BEGIN Passage to read
Disney Investors Reject Executive Compensation in Say on Pay

(Bloomberg) -- Walt Disney Co. shareholders turned an authoritative thumbs down in an advisory vote on the company’s rich executive pay plan, which delivered $36.3 million to Chief Executive Officer Bob Iger and is likely to reward him even more in fiscal 2018.

Disney Investors Offer Say on Executive Pay, and Dislike

Investors voted 52 percent against the non-binding advisory resolution on executive compensation, with 44 percent in favor and 4 percent abstaining, the company said in a statement from its annual meeting in Houston. It’s the first time since federal regulators began encouraging such votes at companies that Disney shareholders rejected the plan. The company said it will take the vote under advisement in weighing future pay.

Disney is in the midst of the $52.4 billion purchase of film and TV assets from 21st Century Fox Inc. In December the company extended Iger’s contract through 2021 to see the deal through. Three proxy advisers had urged stockholders to reject the pay plan, saying it was not properly aligned with company performance. Disney, based in Burbank, California, defended Iger’s compensation in a statement.

“The board decided it was imperative that Bob Iger remain as chairman and CEO through 2021 to provide the vision and proven leadership required to successfully complete and integrate the largest, most complex acquisition in the company’s history,” Aylwin Lewis, head of the Disney board’s compensation committee, said Thursday.
END Passage to read
Using the article on the Disney shareholder vote, give a brief answer to each question.
1. What percentage of investors voted against the advisory resolution on executive compensation?
2. How many proxy advisers had urged stockholders to reject the pay plan?
3. Who is identified as head of the Disney board's compensation committee?
BEGIN Data records
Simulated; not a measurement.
{"material": "amorphous As₃₆Ga₆Te₅₈", "nominal_atomic_percent": {"As": 36.0, "Ga": 6.0, "Te": 58.0}, "how_its_cells_were_made": "A learned potential (a NEP) cooled 6 melts of about 100 atoms (starting temperature 1200 K) at 0.7 K/ps, under 0.3 GPa, and another, PET-MAD, annealed them. VASP, in r²SCAN+rVV10 without spin, then relaxed each glass's atoms and volume at 0 K. The melts were cooled under a load, which was chosen to bring six trial glasses near their measured densities. So fast a quench leaves more disorder than a real glass has, and the composition may really crystallise or unmix.", "cell": "Number 6 of 6. One cell's values scatter about the glass's.", "atoms_in_the_cell": {"As": 36, "Ga": 6, "Te": 58}, "structure": {"method": "A learned potential's quench, last relaxed in r²SCAN+rVV10 by our DFT code.", "cubic_cell_side_angstrom": 14.763, "positions_angstrom": {"As": [[9.98, 13.93, 2.12], [5.07, 13.55, 9.17], [5.49, 10.54, 8.1], [0.3, 9.14, 9.31], [6.56, 4.47, 4.7], [7.27, 9.08, 13.62], [7.45, 3.21, 8.41], [10.62, 10.59, 12.58], [9.98, 6.17, 14.6], [0.91, 0.81, 8.07], [9.01, 3.28, 6.45], [10.19, 5.3, 7.31], [2.96, 9.54, 13.09], [3.43, 10.57, 10.88], [7.65, 13.63, 6.8], [11.55, 4.21, 14.55], [8.61, 0.62, 9.91], [8.66, 6.93, 6.25], [1.79, 7.54, 12.12], [1.35, 7.83, 4.52], [11.35, 0.09, 5.65], [1.97, 0.47, 0.0], [2.43, 7.97, 9.74], [11.98, 12.68, 2.99], [14.37, 8.63, 11.69], [12.85, 0.5, 10.72], [6.8, 11.38, 6.13], [2.73, 0.26, 2.39], [0.51, 2.42, 0.54], [10.8, 10.62, 3.77], [10.64, 14.09, 10.91], [10.2, 7.26, 4.35], [7.51, 13.24, 9.24], [8.4, 5.11, 1.6], [9.94, 9.73, 1.58], [0.43, 10.04, 1.69]], "Ga": [[0.75, 13.07, 4.93], [12.76, 14.0, 14.25], [8.4, 2.95, 13.05], [13.54, 5.19, 13.48], [2.61, 3.8, 12.76], [5.86, 13.34, 2.62]], "Te": [[10.12, 12.78, 6.72], [9.85, 1.16, 3.82], [5.66, 8.49, 11.61], [0.93, 10.93, 13.94], [10.72, 4.74, 3.78], [4.6, 11.94, 4.61], [1.48, 2.26, 3.54], [12.6, 11.62, 0.69], [10.23, 14.16, 13.48], [14.32, 0.72, 4.85], [6.1, 5.8, 0.31], [9.66, 9.14, 7.31], [1.39, 12.37, 2.51], [13.92, 11.38, 6.21], [13.16, 9.48, 4.32], [4.91, 12.36, 0.38], [5.28, 1.17, 2.37], [3.08, 13.8, 6.04], [8.47, 2.58, 0.87], [2.59, 5.52, 4.85], [13.44, 6.26, 11.03], [7.46, 9.34, 9.51], [14.22, 13.58, 12.15], [2.71, 8.68, 2.4], [7.17, 0.88, 11.99], [8.21, 8.2, 2.9], [1.26, 11.56, 9.64], [14.02, 6.87, 7.08], [14.21, 4.4, 5.84], [14.63, 3.17, 8.57], [5.16, 2.3, 5.09], [1.81, 5.62, 8.79], [4.77, 8.41, 6.79], [10.89, 11.58, 10.15], [0.39, 6.6, 0.26], [3.81, 4.71, 10.6], [13.48, 14.14, 8.42], [6.81, 5.01, 12.53], [11.35, 7.83, 9.32], [9.82, 8.2, 11.71], [2.7, 5.08, 0.31], [11.64, 7.75, 1.13], [0.09, 3.0, 12.63], [5.0, 6.3, 3.59], [3.97, 1.71, 13.61], [4.43, 1.34, 9.38], [11.07, 1.99, 7.44], [5.6, 9.74, 0.86], [8.23, 11.5, 13.27], [4.73, 12.71, 11.64], [8.2, 12.35, 3.17], [8.76, 5.17, 9.53], [13.35, 5.21, 3.06], [2.06, 0.44, 10.43], [13.01, 1.23, 1.1], [2.24, 9.49, 6.39], [5.51, 4.52, 7.16], [10.82, 3.42, 12.17]]}}, "density": {"method": "The volume that VASP's r²SCAN+rVV10 gave after the learned potential's quench.", "known_error": "It was about 4% under the measured density in 32 chalcogenide glasses and films.", "g_per_cm3": 5.43}, "thermal_conductivity": {"method": "Calculated by the harmonic theory of Allen and Feldman, in r²SCAN+rVV10 without spin, by our plane-wave PAW DFT code. That relaxed the cell's atoms again at its volume, to 0.003 eV/Å, and found its force constants by perturbation theory, at 420 eV and Γ. They were interpolated to 4×4×4 wavevectors. The long-ranged forces of the Born charges are left out in this cell, where the filled and empty levels at that k-point, which may be a defect's, lie within 0.5 eV, and the levels there are smeared by 0.05 eV. A mode's diffusivity sums its couplings to the others by the heat flux, and we gave that sum's delta function a Gaussian's standard deviation of 0.3 meV, which is four spacings of the lower half of the modes. The modes have Bose–Einstein statistics, and the structure is frozen at every temperature. Anharmonicity, the long free paths of sound waves, any electrons' heat and a film's interfaces are left out.", "known_error": "It usually reads low, and it failed its check on changes. For about 35 chalcogenide glasses and films at room temperature, it gave a median of about 0.75 of the measured value, and 0.6 to 1.15 for eight in ten. Most bulk selenides read about 0.7, as did Ge₂Sb₂Te₅, the best-measured film, while one laboratory's films and two Te-rich glasses mostly read high. It followed the changes among bulk Ge–Ga–Se glasses, but among like tellurides it did worse than assuming none. Other temperatures are unchecked, and many such glasses soften or crystallise below 600 K.", "at_300_k_w_per_m_k": 0.148, "along_x_y_and_z_at_300_k_w_per_m_k": [0.145, 0.138, 0.163], "by_temperature_w_per_m_k": {"100 K": 0.14, "150 K": 0.145, "200 K": 0.147, "250 K": 0.148, "300 K": 0.148, "400 K": 0.149, "500 K": 0.149, "600 K": 0.149}}, "run_times": ["r²SCAN+rVV10 relaxation, perturbation theory and Allen–Feldman sums in our DFT code (100 atoms): 4,156 s on 16 vCPUs (AMD EPYC)."]}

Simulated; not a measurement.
{"formula": "NaFeO2", "space_group": "Pna2_1", "property": "relaxed structure and ground state", "method": {"name": "optB88-vdW", "program": "VASP 6.6.1", "in_general": "The crystal is relaxed with density functional theory in VASP, a plane-wave PAW code, using optB88-vdW, a nonlocal van der Waals functional, with spin. DFT starts from a learned potential's guess (PET-MAD or PET-OMat) where that lies near the starting structure, and from the starting structure too where the guess goes far. A few collinear magnetic orders are tried wherever a moment survives, and the relaxation keeps the starting symmetry unless such an order lowers it. All this is at 0 K, for perfectly ordered crystals, without zero-point energy, spin–orbit coupling or a Hubbard U. VASP gives the energies, forces and stresses, and our own optimiser moves the atoms and the cell, with the stress corrected for the finite cutoff.", "caveats": ["This functional's exchange is a GGA's, which makes a magnetic insulator's gap far too narrow, or closes it. In our test rev-vdW-DF2 gave NiCl₂ 1.0 eV, where HSE06 gave 4.2."]}, "notes": ["This functional's exchange is a GGA's, which makes a magnetic insulator's gap far too narrow, or closes it. In our test rev-vdW-DF2 gave NiCl₂ 1.0 eV, where HSE06 gave 4.2."], "structure": {"cell": {"a": 5.679, "b": 7.029, "c": 5.41}, "sites": [["Na", "4a", 0.0793, 0.1226, 0], ["Fe", "4a", 0.0692, 0.6272, 0.0111], ["O", "4a", 0.0441, 0.5876, 0.3497], ["O", "4a", 0.1146, 0.1615, 0.4284]], "relaxed_in": "optB88-vdW", "starting_structure": "a measured one from the Crystallography Open Database", "before_relaxation": {"space_group": "Pna2_1", "cell": {"a": 5.672, "b": 7.136, "c": 5.377}, "sites": [["Na", "4a", 0.084, 0.151, 0], ["Fe", "4a", 0.062, 0.63, 0.011], ["O", "4a", 0.043, 0.584, 0.35], ["O", "4a", 0.12, 0.153, 0.438]]}}, "values": {"volume_Å3_per_atom": 13.5, "density_g_per_cm3": 3.41, "formation_energy_eV_per_atom": -1.724, "band_gap_eV": 1.54, "least_direct_gap_eV": 1.57, "magnetic_order": "antiferromagnetic", "net_spin_moment_μB_per_formula_unit": 0.0, "largest_atomic_spin_moment_μB": 3.21}, "measured": ["Measured at an unlisted temperature: a = 5.672 Å, b = 7.136 Å and c = 5.377 Å (Bertaut et al., Journal de physique, 1964; COD 1008191). The relaxed volume is 0.8% smaller. In the measured cell, the relaxed fractional coordinates put every atom within 0.21 Å of its measured place."], "notes_on_the_results": {"notes": ["Relaxed NaFeO₂: space group Pna2_1, 16 atoms in the primitive cell, 13.50 Å³ per atom, 3.41 g/cm³", "Neighbours: Na has 4 O (2 at 2.30, 1 at 2.31 and 1 at 2.34 Å) [NaO₄ tetrahedron, angles 105 to 124°; 1 more O at 3.11 Å]. Fe has 4 O (2 at 1.86 and 2 at 1.87 Å) [FeO₄ tetrahedron]. O1 has 2 Fe at 1.86 Å (128° apart) and 2 Na at 2.30 Å. O2 has 2 Fe at 1.87 Å (126° apart) and 2 Na at 2.31 and 2.34 Å. The shortest Na–Fe distance is 3.29 Å, Fe–Fe 3.32 Å and Na–Na 3.33 Å.", "DFT ends in this structure both from the starting structure and from a learned potential's guess.", "Formation energy: −1.724 eV per atom, from bcc Na (space group Im-3m), ferromagnetic bcc Fe (space group Im-3m) and O₂ molecules.", "Magnetism: antiferromagnetic, with no net moment. Spins are opposed in all of the Fe–Fe pairs at 3.33 Å. The spins form alternating (010) layers, 1.8 Å apart. The moments within atomic spheres, whose radii are about 0.4 of each atom's shortest bond and so grow with it, are Fe ±3.21 μB.", "This is the lowest state found from 14 collinear starts. On the structure relaxed from parallel spins, rougher runs with fewer k-points give the states these energies in meV per Fe, by the share of Fe–Fe pairs that are opposed: this order (all at 3.34 Å, all at 3.37 Å and all at 6.13 Å), −548; all at 3.34 Å, half at 3.37 Å and half at 6.13 Å, −430; half at 3.34 Å, all at 3.37 Å and none at 6.13 Å, −428; half at 3.34 Å, all at 3.37 Å and all at 6.13 Å, −427; parallel, 0. With each relaxed and with the full k-points, this state lies 606 meV per Fe below parallel spins. The list leaves out further states, from −302 up.", "Band gap (optB88-vdW): 1.54 eV, indirect, from the zone-boundary point k = (0, 0.5, 0.5) to the zone-boundary point k = (0.5, 0.5, 0.5). The least direct gap is 1.57 eV, at the zone-boundary point k = (0.5, 0.5, 0.5). Here k is in the reciprocal axes of the conventional cell."]}, "run_times": {"this_calculation": ["VASP, optB88-vdW single point, 24 runs: from 34 s (16 atoms, 36 k-points, light settings) to 6.1 min (32 atoms, 3×3×3 k-mesh, spin-polarised, light settings) on 32 vCPUs, summing to 62 min.", "The learned potential PET-OMat, finite-difference Hessian to precondition DFT's relaxation, 3 runs (16 atoms): 10 to 11 s each on 4 vCPUs (AMD EPYC), summing to 31 s.", "VASP, optB88-vdW relaxation, 3 runs (16 atoms, spin-polarised): from 5.2 min (24 k-points, 5 steps) to 8.8 min (36 k-points, 7 steps) on 32 vCPUs (AMD EPYC), summing to 20 min.", "VASP, optB88-vdW single point with band energies (16 atoms, 96 k-points, bands at 165 k-points, spin-polarised): 9.4 min on 32 vCPUs (Intel Xeon).", "Together these used 49 vCPU-hours."]}}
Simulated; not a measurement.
{"formula": "SrInGa3", "space_group": "Cmcm", "property": "relaxed structure and formation energy", "method": {"name": "r²SCAN", "program": "dft", "known_error": "On alloys and other crystals with few anions or none in our tests, it missed measured formation enthalpies by 0.05 eV per atom and volumes by 1.5% on average. Its competing phases and elements may have used any of our builds. Put on one zero, their energies agreed within 0.13 meV per atom in nine of ten, but about one magnetic run in fifty ended in another state."}, "notes": ["A learned potential took the relaxation's first steps, and DFT finished it. No distortion of lower symmetry was looked for, except any that an order of spins or orbitals brings, so the crystal may be unstable against one.", "The hull is built from a list of measured and predicted phases of these elements, in the same method. Most of those were relaxed by a learned potential and then loosely by DFT, which in a few left the potential's cell as it was.", "The states at the Fermi level are averaged over about 0.1 eV.", "A label such as Ga1 counts that element's sites, in the structure's order.", "The formation energy is relative to fcc Sr (ferromagnetic in r²SCAN, unlike the real metal; the moments lower that metal by about 8 meV per Sr atom), tetragonal In and α-Ga.", "Our list of phases has no other structure of this formula, so none was compared."], "structure": {"cell": {"a": 4.591, "b": 23.852, "c": 4.333}, "sites": [["Sr", "4c", 0, 0.0783, 0.25], ["In", "4c", 0, 0.799, 0.25], ["Ga", "4c", 0, 0.3702, 0.25], ["Ga", "4c", 0, 0.4754, 0.25], ["Ga", "4c", 0, 0.6875, 0.25]], "relaxed_in": "r²SCAN", "before_relaxation": {"source": "a calculated one from the Alexandria database", "space_group": "Cmcm", "cell": {"a": 4.649, "b": 24.086, "c": 4.376}, "sites": [["Sr", "4c", 0, 0.0786, 0.25], ["In", "4c", 0, 0.799, 0.25], ["Ga", "4c", 0, 0.3707, 0.25], ["Ga", "4c", 0, 0.4754, 0.25], ["Ga", "4c", 0, 0.6871, 0.25]]}}, "values": {"formation_energy_eV_per_atom": -0.409, "energy_above_hull_meV_per_atom": 52, "cohesive_energy_eV_per_atom": 2.95, "band_gap_eV": 0.0, "states_at_fermi_level_per_eV_per_atom": 0.29, "unenhanced_sommerfeld_coefficient_mJ_per_K2_per_mol_of_atoms": 0.68, "density_g_per_cm3": 5.76, "volume_Å3_per_atom": 23.72, "magnetic_order": "none", "dimensions_of_bonding": 3, "is_polar": false, "nearest_neighbours_Å": {"Ga–Ga": 2.46, "In–Ga": 2.66, "Sr–Ga": 3.36}, "neighbours": {"Sr": "12 Ga at 3.36 to 3.47 Å and 2 In at 3.64 Å", "In": "7 Ga (1 at 2.66, 2 at 2.86 and 4 at 3.17 Å) and 2 Sr at 3.64 Å", "Ga1": "3 Ga (1 at 2.51 and 2 at 2.57 Å), 2 In at 2.86 Å and 4 Sr at 3.39 Å", "Ga2": "3 Ga (2 at 2.46 and 1 at 2.51 Å) and 6 Sr (2 at 3.36 and 4 at 3.41 Å)", "Ga3": "2 Ga at 2.57 Å, 5 In (1 at 2.66 and 4 at 3.17 Å) and 2 Sr at 3.47 Å"}, "shortest_distances_of_other_pairs_Å": {"In–In": 3.93}, "lowest_mixture_of_other_formulas": [{"formula": "SrGa4", "space_group": "I4/mmm", "share_of_atoms": 0.75, "formation_energy_eV_per_atom": -0.479, "structure_is_from": "the Materials Project"}, {"formula": "SrIn4", "space_group": "I4/mmm", "share_of_atoms": 0.25, "formation_energy_eV_per_atom": -0.407, "structure_is_from": "the Materials Project"}], "energy_above_that_mixture_meV_per_atom": 52}, "notes_on_the_results": {"notes": ["No moments survive from a start with parallel spins."]}, "run_times": {"relaxation_and_ground_state": ["The learned potential PET-MAD, first guess at the structure, which DFT may not use (10 atoms): 9 s on 4 vCPUs (Intel Xeon).", "r²SCAN single point, 3 runs (10 atoms): from 11 s (128 k-points, light settings) to 26 s (48 k-points, spin-polarised) on 4 vCPUs (Intel Xeon), summing to 61 s.", "r²SCAN single point (10 atoms, 480 k-points): 12 s on 16 vCPUs (Intel Xeon).", "r²SCAN relaxation (10 atoms, 168 k-points, 5 steps): 9 s on 16 vCPUs (AMD EPYC).", "r²SCAN single point with band energies (10 atoms, 243 k-points, bands at 177 k-points): 14 s on 16 vCPUs (Intel Xeon).", "Together these used 14 vCPU-minutes."]}}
END Data records
* Answer box:
1. 52 percent
2. Three
3. Aylwin Lewis